Berkeley Distinguished Professor of Social Sciences Rodolfo Mendoza-Denton delivered a powerful keynote address on minority students’ unique experience with self-doubt and self-esteem, touching on both his research and personal experiences as a faculty member of color.

The first day of the visit concluded with discipline-specific workshops, in which liberal arts faculty met separately with humanities, social science, and STEM graduate students at Berkeley’s Multicultural Community Center. Students were able to ask questions related to interview formats, service work, and lab funding.

ucb-small-group

Individual and small group meetings gave students a chance to ask questions and get professional feedback.
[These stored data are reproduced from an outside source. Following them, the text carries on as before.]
First-principles data

With r2SCAN+rVV10, we obtain for tetragonal BaLa2ZnO5 (space group I4/mcm) a static dielectric constant κ of 28.1. In the lab, it shows a static permittivity of 20.3 (polycrystal, microwave dielectric measurement).
With B3LYP, we obtain for monoclinic Ca2Ta2O7 (space group C2) a mean atomic volume of 13.2 A^3/atom. Experimentally, Ca2Ta2O7 (Fd-3m) has a volume of 12.67 Å³/atom (diffraction).
With DFT-PBEsol, we obtain for DyAs (space group Fm-3m) a mean atomic volume of 23.5 A^3/atom. Measurements on it find a volume of 24.14 Å³/atom (diffraction).
With RPBE, we obtain for ZrIrSn (space group P-62c) a mean atomic volume of 19.8 A^3/atom. When ZrIrSn (P-62m) is measured, the volume is 18.88 Å³/atom (diffraction).
With BEEF-vdW, we obtain for pyrite-type MnSe2 (remark: in its own antiferromagnetic order) a net magnetic moment μ of 0.00 Bohr magnetons per atom. Measurements on MnSe2 (P-3m1) find a saturation moment per atom of 1.3 μB (monolayer, film, approximate, MBE-grown on GaSe-seeded GaAs).
Calculations on eitelite Na2Mg(CO3)2 with revPBE+D3 yield an effective isotropic shear modulus μ of 37.7 GPa, an isotropic Young's modulus of 95.5 GPa, an isotropic Poisson's ratio of 0.266, a stiffness matrix element C11 of 171 GPa, a stiffness matrix element C12 of 43.1 GPa and a stiffness matrix element C13 of 28.8 GPa.
Calculations on half-Heusler HfCoSb with B3LYP yield a computed E_g (direct) of 2.81 eV.
Calculations on α-ZrW2O8 with SCAN yield a mean atomic volume of 17.6 A^3/atom. Experiment gives ZrW2O8 (P213) a volume of 17.44 Å³/atom (diffraction).
With AM05, we obtain for antifluorite Na2S (space group Fm-3m) a compression modulus of 28 GPa. Experimentally, it has a bulk modulus of 49.4 GPa (antifluorite, isothermal, literature value used as model input).
With DFT-r2SCAN, we obtain for calcite-type FeBO3 (space group R-3c) (remark: the highest of several in any direction; with HSE06's ε∞) a ν_LO(Γ) of 1388 cm^-1.
With rVV10, we obtain for MnAl2O4 spinel (space group Fd-3m) a cell parameter a of 8.291 angstrom. Experiment gives MnAl2O4 (Fd-3m) a = 8.241 Å (spinel).
With LAK, we obtain for chalcopyrite AgAlTe2 a cell parameter a of 6.528 angstrom and a lattice constant c of 12.220 angstrom. In the lab, it shows a = 6.309, c = 11.85 Å (chalcopyrite, 298 K).
With BEEF-vdW, with its ensemble's spread, we obtain for cubic Ru2TiSi (space group Fm-3m) an enthalpy of formation of -0.88 eV/atom.
With optB86b-vdW, we obtain for orthorhombic Th2S3 (space group Pnma) an enthalpy of formation of -2.08 eV/atom. When it is measured, the formation enthalpy is -258.6 kcal/mol, or -2.243 eV/atom (298 K, solution calorimetry).
Calculations on sursassite (Mn2Al3Si3O11(OH)3) with DFT-r2SCAN yield a mean atomic volume of 9.1 A^3/atom. When it is measured, the volume is 9.33 Å³/atom (diffraction).
Calculations on hexagonal CdS with DFT-r2SCAN yield a computed bandgap of 1.60 eV. Experiment gives it a band gap of 2.5 eV (wurtzite, bulk).
With DFT-PBE, we obtain for zinc-blende BP a static dielectric constant κ of 9.3. Experimentally, BP (F-43m) has a static permittivity of 11.
With rev-vdW-DF2, we obtain for wurtzite-stannite Cu2MgSiS4 an enthalpy of formation of -0.77 eV/atom.
With r2SCAN+D3, we obtain for pyrite-type MnS2 (remark: D3 may have made this false; in its own antiferromagnetic order) a net magnetic moment μ of 0.00 Bohr magnetons per atom.
Calculations on monoclinic Cu2SnS3 with revPBE+D3 yield a mean atomic volume of 19.4 A^3/atom. In experiments on Cu2SnS3 (Cc), the volume is 20.11 Å³/atom (diffraction).
Calculations on Pb2Nb2O3(SeO3)4 (space group C2/c) (on the r2SCAN structure) with G0W0@r2SCAN yield a computed E_g (direct) of 4.65 eV.
Calculations on tetragonal La2O2Te (space group I4/mmm) (on the r2SCAN structure) with G0W0@r2SCAN, plus r2SCAN's shift by spin-orbit coupling yield a computed bandgap of 3.18 eV.
With rVV10, we obtain for aragonite-type SrCO3 an effective isotropic shear modulus μ of 31.5 GPa, an isotropic Young's modulus of 81.4 GPa, an isotropic Poisson's ratio of 0.292, a stiffness matrix element C11 of 77.1 GPa, a stiffness matrix element C12 of 35.6 GPa and a stiffness matrix element C13 of 45.3 GPa. In experiments on it, the shear modulus is 32 GPa (strontianite (aragonite type), single crystal, 298 K, from single-crystal stiffnesses, Brillouin spectroscopy).
With HSEsol, we obtain for aragonite-type BaCO3 a cell parameter a of 6.357 angstrom, a unit-cell parameter b of 5.268 angstrom and a lattice constant c of 8.847 angstrom. As measured, it has a = 6.434, b = 5.315, c = 8.904 Å (diffraction, on the paper's own axes).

Interested graduate students from humanities, social sciences, and STEM fields met individually with nine liberal arts faculty members, who provided constructive feedback on the students’ cover letters and CVs.
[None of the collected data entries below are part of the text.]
formula, symmetry, case, functional, remark, result
Ti3C2Ge MAX phase, -, -, r2SCAN+SOC, -, density of states within about 0.4 eV of the Fermi level 0.310 states/eV per atom
Ta6AgAu3, Amm2, -, PET-OMat-S (machine-learned potential), -, shear modulus (Hill average) 62.70 GPa; Young's modulus (Hill average) 168.4 GPa; highest zone-centre vibration of the computed cell 176.6 cm⁻¹; energy of mixing from Ta3Au2 and Ta3Ag2 in the I4/mmm structure -2.930 meV/atom; Poisson's ratio (Hill average) 0.343; longitudinal speed of sound in a polycrystal 3.974 km/s
Y6AlGaN2, Fm-3m, -, PBEsol, -, volume 20.9 Å³/atom
Ru2PtNi, Cmmm, "+2.4% biaxial strain in the (100) plane, other dimensions held", LDA, -, calculated band gap 0.00 eV
Mg2ZnCdSe4, Cm, -, HISS, -, hole mass (harmonic mean over directions) 0.476 m_e; shear modulus (Hill average) 20.29 GPa; Young's modulus (Hill average) 54.22 GPa; highest zone-centre vibration of the computed cell 301.4 cm⁻¹; energy of mixing from MgCdSe2 and MgZnSe2 in the Cm structure 6.141 meV/atom; Poisson's ratio (Hill average) 0.336
TiTa2Ru, F-43m, at 9 GPa, MS2, -, density of states within about 0.2 eV of the Fermi level 0.970 states/eV per atom; mean Fermi velocity 4.659 10⁵ m/s
Ti6PdPt, Pm-3, +2.25% biaxial strain in the (110) plane, EAM (force field), -, lowest optical phonon at the zone centre (negative if imaginary) 59.65 cm⁻¹
GaSb3Se4Te2, R3m, +0.8% biaxial strain in the (0001) plane, optB88-vdW, -, "density of states within about 0.2 eV of the Fermi level 0.090 states/eV per atom; energy relative to the unstrained cell 0.635 meV/atom; mean in-plane stress, positive in tension 0.559 GPa"
Sr3PCl3, Pm-3m, -, r2SCAN, -, hole mass (harmonic mean over directions) 0.461 m_e; shear modulus (Hill average) 24.17 GPa; Young's modulus (Hill average) 59.55 GPa; elastic constant C11 89.86 GPa; elastic constant C12 10.62 GPa
Mg4TaNbN6, C2, -, PBEsol, -, electron effective mass 0.60 m_e
Mg4PtZnGe2, P-6m2, -, r2SCAN, -, density 5.686 g/cm³; mean distance to the nearest neighbour 2.687 Å; lattice constant a 4.427 Å; lattice constant c 8.655 Å; mean distance from the Zn site to its 11 nearest neighbours 2.844 Å
L12-ordered CoPd3, -, -, PBEsol, -, volume 13.7 Å³/atom
GaPSSe3, P1, -, HSE06, -, transverse speed of sound in a polycrystal 1.956 km/s; elastic Debye temperature 216.7 K
BaPd2Sn2, C2/m, -, MACE-MPA-0 (machine-learned potential), -, volume 26.2 Å³/atom
BiSb3Ge2O10, P1, -, MACE-MPA-0 (machine-learned potential), -, elastic Debye temperature 238.4 K
CaCuPtSi2, I-4m2, -1.2% biaxial strain in the (001) plane, HSEsol, -, calculated band gap 0.00 eV
SnGe, Imm2, -, LDA, -, volume 27.2 Å³/atom
Pb2Sn2Se2TeS, Cm, +0.8% uniaxial strain along [010], r2SCAN0, -, "calculated smallest direct gap 1.460 eV; energy relative to the unstrained cell 0.317 meV/atom; uniaxial stress, positive in tension 0.397 GPa"
Ta2RuAl, Immm, on the lattice of Mo2RuAl, r2SCAN, -, resistivity at 300 K 18.3 μΩ cm
LaNiSb2, P4/nmm, -0.5% biaxial strain in the (110) plane, r2SCAN, -, lattice constant a 4.420 Å; lattice constant c 10.03 Å; density 7.473 g/cm³; mean distance to the nearest neighbour 2.868 Å; shortest distance from La to its first shell of neighbours 3.284 Å; longest distance from La to its first shell of neighbours 3.676 Å
MgHfO3, Cmcm, -, LDA, -, volume 10.7 Å³/atom
Na2LaO6I, R-3, "+2% biaxial strain in the (11-20) plane, other dimensions held", MACE-MPA-0 (machine-learned potential), -, "energy relative to the unstrained cell 6.064 meV/atom; mean in-plane stress, positive in tension 3.250 GPa"
Y2Ni2Te, P-6m2, -2% biaxial strain in the (0001) plane, r2SCAN, without LO-TO splitting, highest zone-center phonon 272 cm-1
InGa3S4Te2, Cm, -, optPBE-vdW, -, electron effective mass 0.23 m_e
MgIn2SnAs4, I-42m, -, SCAN+rVV10, -, electron effective mass 0.04 m_e
TiWCu, P4/nmm, +3.6% biaxial strain in the (110) plane, AM05, -, "density of states within about 0.2 eV of the Fermi level 0.553 states/eV per atom; energy relative to the unstrained cell 35.46 meV/atom; mean in-plane stress, positive in tension 10.51 GPa"
Pb2Hg2S3Se, R-3m, -, PBEsol, -, density of states within about 0.2 eV of the Fermi level 0.097 states/eV per atom
NbO2At, Cmcm, -, r2SCAN+D3(BJ), -, calculated band gap 0.00 eV
Cu2ZnGeSe3Te, Cm, on the lattice of Cu2CdGeSe3Te, optB86b-vdW, -, density of states within about 0.2 eV of the Fermi level 0.093 states/eV per atom
AgZnInS3, Cm, -, PBEsol, -, formation energy -0.55 eV/atom
SrRhGa6, P4/mmm, -, r2SCAN, -, resistivity from phonons at 300 K (in the basal plane) 17.38 μΩ cm; resistivity from phonons at 300 K (along c) 38.26 μΩ cm; electron-phonon coupling constant λ 0.521; electrons' mean free path at 300 K 7.338 nm
Ba4GeS5, I4, -, MS1, doubtful: the cell isn't fully relaxed, electron effective mass 0.51 m_e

The visit concluded with a lively lunch panel of visiting faculty members who candidly discussed social and intellectual life at liberal arts colleges. Miguel Fernandez moderated a panel that included Sue Houchins and Kathryn Low of Bates College, and Ondine Chavoya and Brianna Heggeseth of Williams College.

LADO Announces More than 200 Job Opportunities

Exciting news for those seeking teaching positions at liberal arts colleges: The Liberal Arts Diversity Officers consortium (LADO) just announced more than 200 position openings at many of their member institutions. Their comprehensive list includes open positions, including many tenure-track positions, as of the beginning of the fall semester. See the list at http://liberalartsdiversity.org/positions/.

Please note that this list is not updated on a regular basis. Those interested in applying for a listed position should check its associated application link and/or the hiring college’s website to confirm the position’s status and for full application instructions.